20. Signature. This Agreement may be executed in two (2) or more counterparts, each of which shall be deemed an original, but all of which shall constitute one and the same instrument. This Agreement may be executed by facsimile or email, and each such facsimile and/or electronic signature shall be deemed an original for all purposes.
21. Force Majeure. Any failure or delay in performance by Moviebill will be excused (and will not constitute a breach of this Agreement) to the extent due to any cause not reasonably within Moviebill’s control, including, without limitation, third party acts, omissions or failures, casualty, labor disputes, governmental action or acts of God.

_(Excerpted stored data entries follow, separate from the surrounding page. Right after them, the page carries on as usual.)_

1. gaseous HfH⁻, triplet, anion of: hafnium monohydride: PBE0-D3(BJ)//ωB97X-D3(BJ) (remark: the singlet is spin-contaminated, so the true gap is probably about twice this) relative electronic energy of the singlet (triplet = 0) 0.21 eV
2. gaseous MoSCl2, name: dichlorosulfidomolybdenum: ωB97M-V//ωB97X-D3(BJ) (remark: the singlet is spin-contaminated, so the true gap is probably about twice this) relative electronic energy of the singlet (triplet = 0) 0.27 eV
3. gaseous VO(OMe), name: methoxooxovanadium: PBE0-D3(BJ)//ωB97X-D3(BJ) (remark: the singlet is spin-contaminated, so the true gap is probably about twice this) relative electronic energy of the singlet (triplet = 0) 0.33 eV
4. gaseous WCl2(OH)⁻, triplet, anion of: dichloro(hydroxo)tungsten: PBE0-D3(BJ)//ωB97X-D3(BJ) (remark: the singlet is spin-contaminated, so the true gap is probably about twice this; a ground state's spin is unsure) relative electronic energy of the singlet (triplet = 0) 0.35 eV
5. gaseous Mo(EtCp)2, name: bis(ethylcyclopentadienyl)molybdenum: r2SCAN-D4//ωB97X-D3(BJ) (remark: the singlet is spin-contaminated, so the true gap is probably about twice this) relative electronic energy of the singlet (triplet = 0) 0.30 eV
6. gaseous Ni(dmap)⁻, triplet, anion of: (1-dimethylamino-2-propoxo)nickel: PBE0-D3(BJ)//ωB97X-D3(BJ) (remark: the singlet is spin-contaminated, so the true gap is probably about twice this; a ground state's spin is unsure) relative electronic energy of the singlet (triplet = 0) 0.19 eV
7. gaseous Rh(CO)(NH3)⁺, triplet, cation of: ammine(carbonyl)rhodium: B2GP-PLYP-D3(BJ)//ωB97X-D3(BJ) (remark: the singlet is spin-contaminated, so the true gap may differ much; a ground state's spin is unsure) relative electronic energy of the singlet (triplet = 0) 0.21 eV
8. gaseous IrH2⁺, triplet, cation of: iridium dihydride: r2SCAN-D4//ωB97X-D3(BJ) (remark: the singlet is spin-contaminated, so the true gap is probably about twice this) relative electronic energy of the singlet (triplet = 0) 0.29 eV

22. Entire Agreement. This Agreement sets forth the entire understanding of the Parties and supersedes any and all prior oral and written agreements or understandings between the Parties regarding the subject matter of this Agreement. This Agreement may not be modified, and no waiver of any of the provisions of this Agreement shall be valid, except by a writing signed by both Parties. The waiver by either Party of a breach of any provision of this Agreement will not operate or be interpreted as a waiver of any other or subsequent breach. In the event that any terms that may appear on an Advertiser’s or agency’s form of purchase order, insertion order, or other order form vary from or conflict with the terms of this Agreement (including without limitation pre-printed terms), the terms of this Agreement will control.